The governor was joined for the bill signing ceremony by Lt. Gov. Dan Patrick, Speaker Dade Phelan, Sens. Donna Campbell, Brandon Creighton, Charles Schwertner, and Drew Springer; Reps. Giovanni Capriglione, Cole Hefner, Tom Oliverson, Matt Shaefer, David Spiller, and other members of the legislature, as well as Wayne LaPierre, executive vice president of the National Rifle Association.

Because the bills signed are designed to protect the rights of gun owners, LaPierre and the NRA had an interest in them becoming law. LaPierre was complementary for the work Texas legislators have done since 2015 expanding gun rights including campus carry, open carry and now constitutional carry.

"Freedoms Americans really agree on overwhelmingly are their constitutional right to own a firearm and their right to defend themselves and their families," LaPierre said. "In this increasingly dangerous world, people want to be able to protect themself. Thank God Texas is leading the way for the country in making that possible."
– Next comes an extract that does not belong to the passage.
1.064, "bond_order": 0.59}]}, {"point": "the products' complex", "molecules": "Si₂H₄OF₂ + 4 H₂O", "free_energy_at_25_C_kJ_per_mol": {"ωB97M-V": -438.2, "PBE0-D3(BJ)": -438.3, "r²SCAN-D4": -442.7, "LC-ωPBE-D3(BJ)": -440.5, "CCSD(T)": -444.8, "ωB97M-V in C-PCM": -437.4}, "energy_without_thermal_terms_by_ωB97M-V_kJ_per_mol": -493.9, "centre": "Si2", "centre's_charge": 1.64, "centre's_neighbours": [{"atoms": "Si2–H5", "group": "H(O), which leaves", "length_ang": 3.836, "bond_order": 0, "charge": 0.41}, {"atoms": "Si2–F1", "group": "F", "length_ang": 1.618, "bond_order": 0.62, "charge": -0.59, "hydrogen_bonds_accepted": 0}, {"atoms": "Si2–F3", "group": "F", "length_ang": 1.615, "bond_order": 0.63, "charge": -0.58, "hydrogen_bonds_accepted": 0}, {"atoms": "Si2–Si4", "group": "SiH₃", "length_ang": 2.337, "bond_order": 0.92, "charge": 0.31}, {"atoms": "Si2–O7", "group": "OH", "length_ang": 1.615, "bond_order": 0.81, "charge": -0.92, "hydrogen_bonds_accepted": 1}]}], "barrier": {"at_25_C_kJ_per_mol": {"ωB97M-V": 97.2, "PBE0-D3(BJ)": 73.9, "r²SCAN-D4": 32.4, "LC-ωPBE-D3(BJ)": 116.1, "CCSD(T)": 94.4, "ωB97M-V in C-PCM": 104.0}, "range_over_the_methods_kJ_per_mol": 83.7, "that_range_as_percent_of_ωB97M-V's_barrier": 86, "by_ωB97M-V_it_runs": "from the separate reactants to saddle 2", "its_parts_by_ωB97M-V_kJ_per_mol": {"energy_in_a_vacuum": 6.0, "the_continuum": 40.2, "zero_point_energy": -2.3, "thermal_enthalpy": -1.8, "minus_T_times_entropy": 55.1}, "the_same_rise_by_the_structures'_B3LYP-D4_kJ_per_mol": 75.0}, "rates": [{"celsius": 25, "barrier_by_ωB97M-V_kJ_per_mol": 97.2, "log10_of_the_rate_per_second_with_1_mol_per_L_of_etchant": {"ωB97M-V": -4.2, "PBE0-D3(BJ)": -0.2, "r²SCAN-D4": 7.1, "LC-ωPBE-D3(BJ)": -7.5, "CCSD(T)": -3.7, "ωB97M-V in C-PCM": -5.4}, "log10_of_the_dilute_rate_constant_from_the_separate_reactants_by_ωB97M-V_L_per_mol_s": -4.2}, {"celsius": 80, "barrier_by_ωB97M-V_kJ_per_mol": 107.9, "log10_of_the_rate_per_second_with_1_mol_per_L_of_etchant": {"ωB97M-V": -3.1, "PBE0-D3(BJ)": 0.3, "r²SCAN-D4": 6.5, "LC-ωPBE-D3(BJ)": -5.9, "CCSD(T)": -2.7, "ωB97M-V in C-PCM": -4.1}}], "net_reaction": {"about": "That bond's reaction with the neutral reagent, between separate molecules in the continuum with no explicit water, each at 1 mol/L but for water, which is pure. The path's own products may differ from these, as by taking up water. Against eight measured equilibria, ωB97M-V's net reactions are 28 kJ/mol (109%) too favourable for the four in which HF replaces a borate's OH, and 6 (47%) off on average for the rest.", "smiles": "F[SiH](F)[SiH3] + OO >> O + O[Si](F)(F)[SiH3]", "free_energy_at_25_C_kJ_per_mol": {"ωB97M-V": -455.0, "PBE0-D3(BJ)": -448.0, "r²SCAN-D4": -452.1, "LC-ωPBE-D3(BJ)": -455.2, "CCSD(T)": -466.6, "ωB97M-V in C-PCM": -452.8}, "energy_without_thermal_terms_by_ωB97M-V_kJ_per_mol": -470.7}, "starts_in_the_search": 9112, "series": ["Si–H, with F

Not everyone supported the legislation, however. Abbott was asked about a recent mass shooting in Austin that injured 13 and killed one. The governor said he spoke with the family of the victim, who he said told him they didn't want the death of their family member to have a negative impact on gun rights or police funding.

"The last thing that everybody must understand, those who believe and support second amendment rights, we support the right of every law abiding American to be able to have a weapon to defend themselves," Abbott said. "That is different from teenagers unlawfully getting access to guns to commit crimes. Those are people who deserve to be behind bars for the rest of their lives."